- [Exercise goal]
List all the earlier posts that the post about TVM and its Clojure bindings says it builds on.

- [Study text]
Start of Block

The Tensor Virtual Machine, or TVM is a system for dynamically generating high performance numeric code. We have developed Clojure bindings to TVM, and this post will employ them to explore some of what is possible.

This post builds on our earlier posts: datatype, native-pointers, OpenCV, the tech.compute library, and high-performance-compilers. Those posts cover many behind-the-scenes details, but the aim is to have this remain digestible on its own.

Our motivating example is a 3x3 box blur. This classic example is a simple enough algorithm, but still has some significant room for interesting optimization. Let's walk through building out the operation.

Problem Setup

Here is a link to the full demonstration code: box_blur.clj. A Dockerfile is provided along with scripts so anyone can follow along, regardless of their operating system or other hardware details. The current tvm-clj bindings do not include Mac or Windows binaries, get those from TVM yourself. As long as TVM is on your path, the JNA loader should pick it up before attempting to unpack jar resources. TVM binds tightly to the system it is built on (CUDA, CUDNN, MKL, ROCM, Vulkan) etc so having the system provide it makes more sense than putting it in a jar.

End of Block

- [Source material]
Start of Block

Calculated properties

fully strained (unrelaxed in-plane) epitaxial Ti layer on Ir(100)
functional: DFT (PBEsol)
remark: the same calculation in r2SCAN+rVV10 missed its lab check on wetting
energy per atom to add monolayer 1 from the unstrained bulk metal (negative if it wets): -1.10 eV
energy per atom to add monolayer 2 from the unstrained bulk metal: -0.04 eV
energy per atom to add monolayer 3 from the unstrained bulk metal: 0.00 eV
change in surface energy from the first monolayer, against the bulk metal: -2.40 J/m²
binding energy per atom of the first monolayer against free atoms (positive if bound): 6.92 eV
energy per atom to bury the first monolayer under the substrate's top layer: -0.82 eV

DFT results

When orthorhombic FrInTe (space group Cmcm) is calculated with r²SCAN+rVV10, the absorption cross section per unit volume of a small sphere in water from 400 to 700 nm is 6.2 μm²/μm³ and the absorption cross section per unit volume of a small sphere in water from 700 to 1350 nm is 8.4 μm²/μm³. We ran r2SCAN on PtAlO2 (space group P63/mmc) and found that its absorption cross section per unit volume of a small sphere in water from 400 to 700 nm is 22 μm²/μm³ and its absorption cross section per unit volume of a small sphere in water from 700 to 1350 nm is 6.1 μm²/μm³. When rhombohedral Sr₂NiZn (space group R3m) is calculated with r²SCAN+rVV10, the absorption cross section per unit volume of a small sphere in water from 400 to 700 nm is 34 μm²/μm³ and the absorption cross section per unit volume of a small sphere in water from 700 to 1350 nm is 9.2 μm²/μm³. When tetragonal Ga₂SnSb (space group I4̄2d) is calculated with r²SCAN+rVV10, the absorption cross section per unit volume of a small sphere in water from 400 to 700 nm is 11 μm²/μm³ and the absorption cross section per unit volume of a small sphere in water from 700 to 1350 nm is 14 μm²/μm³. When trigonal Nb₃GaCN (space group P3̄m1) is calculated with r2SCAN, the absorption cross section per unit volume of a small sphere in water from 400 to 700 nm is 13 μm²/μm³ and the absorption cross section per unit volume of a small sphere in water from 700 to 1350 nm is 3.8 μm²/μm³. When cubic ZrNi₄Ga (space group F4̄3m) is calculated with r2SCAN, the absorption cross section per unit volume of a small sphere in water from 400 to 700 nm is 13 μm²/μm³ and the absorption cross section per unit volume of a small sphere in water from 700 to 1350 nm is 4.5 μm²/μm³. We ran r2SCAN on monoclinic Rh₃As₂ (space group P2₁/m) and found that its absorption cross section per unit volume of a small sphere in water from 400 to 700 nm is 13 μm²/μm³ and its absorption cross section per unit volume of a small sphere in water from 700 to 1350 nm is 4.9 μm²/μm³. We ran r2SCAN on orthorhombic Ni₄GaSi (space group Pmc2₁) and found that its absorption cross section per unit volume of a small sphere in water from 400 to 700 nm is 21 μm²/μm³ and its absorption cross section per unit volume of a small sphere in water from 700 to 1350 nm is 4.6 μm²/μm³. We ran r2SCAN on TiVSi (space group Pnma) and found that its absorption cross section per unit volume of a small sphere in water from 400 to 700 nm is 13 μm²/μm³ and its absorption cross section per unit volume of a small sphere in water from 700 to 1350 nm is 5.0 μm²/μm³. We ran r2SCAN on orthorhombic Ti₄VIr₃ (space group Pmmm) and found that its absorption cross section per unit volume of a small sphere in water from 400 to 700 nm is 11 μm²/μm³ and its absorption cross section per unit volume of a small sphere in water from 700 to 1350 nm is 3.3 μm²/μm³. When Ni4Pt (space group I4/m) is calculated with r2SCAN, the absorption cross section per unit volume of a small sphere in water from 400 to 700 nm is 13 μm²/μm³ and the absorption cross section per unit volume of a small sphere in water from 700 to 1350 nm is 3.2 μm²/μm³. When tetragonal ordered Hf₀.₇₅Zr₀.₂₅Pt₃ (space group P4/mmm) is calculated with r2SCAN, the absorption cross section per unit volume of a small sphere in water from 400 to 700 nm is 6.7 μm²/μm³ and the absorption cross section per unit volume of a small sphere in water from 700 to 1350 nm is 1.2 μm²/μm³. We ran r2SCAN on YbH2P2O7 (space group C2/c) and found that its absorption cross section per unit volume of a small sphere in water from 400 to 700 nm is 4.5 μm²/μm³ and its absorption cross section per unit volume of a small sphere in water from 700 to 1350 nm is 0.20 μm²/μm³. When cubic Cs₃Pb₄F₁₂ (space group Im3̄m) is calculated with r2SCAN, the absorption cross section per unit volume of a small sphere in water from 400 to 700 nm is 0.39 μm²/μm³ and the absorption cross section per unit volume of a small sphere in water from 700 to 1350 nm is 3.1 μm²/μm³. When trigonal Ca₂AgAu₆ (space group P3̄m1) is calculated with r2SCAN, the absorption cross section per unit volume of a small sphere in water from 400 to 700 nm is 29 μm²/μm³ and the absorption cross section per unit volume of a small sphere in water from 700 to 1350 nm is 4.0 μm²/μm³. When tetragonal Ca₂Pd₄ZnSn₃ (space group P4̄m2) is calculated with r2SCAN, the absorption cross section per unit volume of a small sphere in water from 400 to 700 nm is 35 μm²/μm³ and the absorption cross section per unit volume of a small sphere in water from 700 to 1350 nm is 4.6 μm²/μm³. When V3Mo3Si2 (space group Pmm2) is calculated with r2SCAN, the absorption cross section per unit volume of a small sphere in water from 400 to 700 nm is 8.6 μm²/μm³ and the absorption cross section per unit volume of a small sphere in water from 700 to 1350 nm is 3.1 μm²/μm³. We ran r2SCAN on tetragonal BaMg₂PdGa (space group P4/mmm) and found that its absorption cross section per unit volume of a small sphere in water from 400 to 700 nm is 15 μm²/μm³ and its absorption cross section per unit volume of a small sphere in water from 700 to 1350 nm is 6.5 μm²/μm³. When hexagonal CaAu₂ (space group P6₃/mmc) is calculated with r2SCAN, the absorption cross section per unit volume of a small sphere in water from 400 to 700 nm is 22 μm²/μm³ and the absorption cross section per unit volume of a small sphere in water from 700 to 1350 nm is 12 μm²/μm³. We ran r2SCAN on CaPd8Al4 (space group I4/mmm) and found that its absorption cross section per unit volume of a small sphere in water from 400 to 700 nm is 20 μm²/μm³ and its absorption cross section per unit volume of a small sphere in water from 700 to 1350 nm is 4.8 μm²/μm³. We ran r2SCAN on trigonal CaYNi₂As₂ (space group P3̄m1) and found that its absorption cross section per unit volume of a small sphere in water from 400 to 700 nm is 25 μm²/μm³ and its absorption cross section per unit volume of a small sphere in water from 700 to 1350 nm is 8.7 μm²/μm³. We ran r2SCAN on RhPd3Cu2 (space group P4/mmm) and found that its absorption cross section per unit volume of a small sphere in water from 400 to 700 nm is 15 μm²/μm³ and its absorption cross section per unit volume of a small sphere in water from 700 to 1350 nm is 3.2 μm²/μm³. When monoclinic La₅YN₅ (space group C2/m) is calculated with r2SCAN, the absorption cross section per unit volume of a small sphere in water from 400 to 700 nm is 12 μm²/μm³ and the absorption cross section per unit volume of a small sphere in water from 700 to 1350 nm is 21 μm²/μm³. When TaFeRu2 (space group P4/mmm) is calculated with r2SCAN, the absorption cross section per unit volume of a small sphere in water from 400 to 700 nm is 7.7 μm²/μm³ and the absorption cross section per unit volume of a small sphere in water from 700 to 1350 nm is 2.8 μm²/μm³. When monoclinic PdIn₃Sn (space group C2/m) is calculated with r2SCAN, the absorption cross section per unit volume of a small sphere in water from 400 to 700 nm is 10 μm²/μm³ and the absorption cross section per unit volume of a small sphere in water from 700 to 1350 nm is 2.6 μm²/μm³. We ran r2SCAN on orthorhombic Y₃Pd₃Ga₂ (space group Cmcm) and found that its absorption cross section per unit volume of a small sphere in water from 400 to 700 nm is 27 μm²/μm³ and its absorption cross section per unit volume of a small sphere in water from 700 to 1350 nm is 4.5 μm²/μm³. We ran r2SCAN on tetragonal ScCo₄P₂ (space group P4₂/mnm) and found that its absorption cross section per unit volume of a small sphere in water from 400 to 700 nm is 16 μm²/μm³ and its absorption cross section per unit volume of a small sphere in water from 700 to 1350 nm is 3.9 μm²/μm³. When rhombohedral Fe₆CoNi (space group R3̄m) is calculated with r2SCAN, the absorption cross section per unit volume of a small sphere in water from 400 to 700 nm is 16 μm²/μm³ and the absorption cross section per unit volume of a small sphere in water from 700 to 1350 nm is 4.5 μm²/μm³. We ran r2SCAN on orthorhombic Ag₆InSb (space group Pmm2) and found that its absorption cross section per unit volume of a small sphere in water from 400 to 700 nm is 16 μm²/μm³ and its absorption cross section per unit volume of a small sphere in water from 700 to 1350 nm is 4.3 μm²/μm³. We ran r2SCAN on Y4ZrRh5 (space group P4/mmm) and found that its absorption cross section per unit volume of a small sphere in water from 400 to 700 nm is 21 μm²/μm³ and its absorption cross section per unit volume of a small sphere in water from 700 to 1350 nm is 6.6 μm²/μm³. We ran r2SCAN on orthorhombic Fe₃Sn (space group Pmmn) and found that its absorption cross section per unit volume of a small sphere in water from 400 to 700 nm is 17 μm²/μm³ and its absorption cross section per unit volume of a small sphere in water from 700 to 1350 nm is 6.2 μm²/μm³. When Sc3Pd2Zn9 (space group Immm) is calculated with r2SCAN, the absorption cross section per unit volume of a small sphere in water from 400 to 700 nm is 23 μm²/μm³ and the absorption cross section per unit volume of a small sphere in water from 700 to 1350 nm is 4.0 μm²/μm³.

End of Block
Start of Block

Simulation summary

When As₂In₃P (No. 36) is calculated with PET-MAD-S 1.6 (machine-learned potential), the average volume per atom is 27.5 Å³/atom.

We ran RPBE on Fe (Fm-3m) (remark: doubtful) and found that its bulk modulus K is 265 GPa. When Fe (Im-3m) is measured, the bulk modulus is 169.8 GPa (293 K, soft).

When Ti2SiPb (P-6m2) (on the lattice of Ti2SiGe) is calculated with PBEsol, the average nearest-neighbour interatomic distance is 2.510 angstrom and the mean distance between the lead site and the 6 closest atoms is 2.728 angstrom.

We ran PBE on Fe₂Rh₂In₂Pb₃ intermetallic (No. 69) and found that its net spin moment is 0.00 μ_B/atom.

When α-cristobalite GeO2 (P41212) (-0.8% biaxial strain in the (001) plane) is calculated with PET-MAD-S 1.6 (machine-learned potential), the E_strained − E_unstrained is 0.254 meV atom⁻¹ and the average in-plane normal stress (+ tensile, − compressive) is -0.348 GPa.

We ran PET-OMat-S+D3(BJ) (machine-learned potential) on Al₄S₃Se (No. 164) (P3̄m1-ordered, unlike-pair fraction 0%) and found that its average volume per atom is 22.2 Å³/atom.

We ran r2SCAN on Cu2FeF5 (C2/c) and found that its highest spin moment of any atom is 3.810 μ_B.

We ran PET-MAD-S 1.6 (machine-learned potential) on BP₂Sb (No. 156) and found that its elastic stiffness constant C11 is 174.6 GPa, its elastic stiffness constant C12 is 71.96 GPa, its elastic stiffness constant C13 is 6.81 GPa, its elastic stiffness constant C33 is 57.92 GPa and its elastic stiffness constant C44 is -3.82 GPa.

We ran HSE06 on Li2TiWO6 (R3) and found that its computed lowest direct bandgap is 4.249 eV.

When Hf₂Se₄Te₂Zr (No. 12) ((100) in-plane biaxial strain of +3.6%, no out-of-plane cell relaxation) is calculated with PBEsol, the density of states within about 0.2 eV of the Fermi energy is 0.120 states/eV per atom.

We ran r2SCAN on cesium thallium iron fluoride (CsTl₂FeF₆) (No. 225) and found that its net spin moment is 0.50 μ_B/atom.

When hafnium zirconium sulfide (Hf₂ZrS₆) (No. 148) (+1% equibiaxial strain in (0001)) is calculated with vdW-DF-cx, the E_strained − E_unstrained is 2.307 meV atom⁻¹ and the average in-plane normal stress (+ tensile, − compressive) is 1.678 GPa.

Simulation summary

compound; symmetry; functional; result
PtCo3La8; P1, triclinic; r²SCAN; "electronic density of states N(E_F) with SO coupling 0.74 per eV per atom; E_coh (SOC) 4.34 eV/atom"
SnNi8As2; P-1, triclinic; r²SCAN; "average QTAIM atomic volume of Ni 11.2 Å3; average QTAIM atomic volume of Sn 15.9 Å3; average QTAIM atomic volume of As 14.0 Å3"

End of Block

- [Response]
- datatype
- native-pointers
- OpenCV
- the tech.compute library
- high-performance-compilers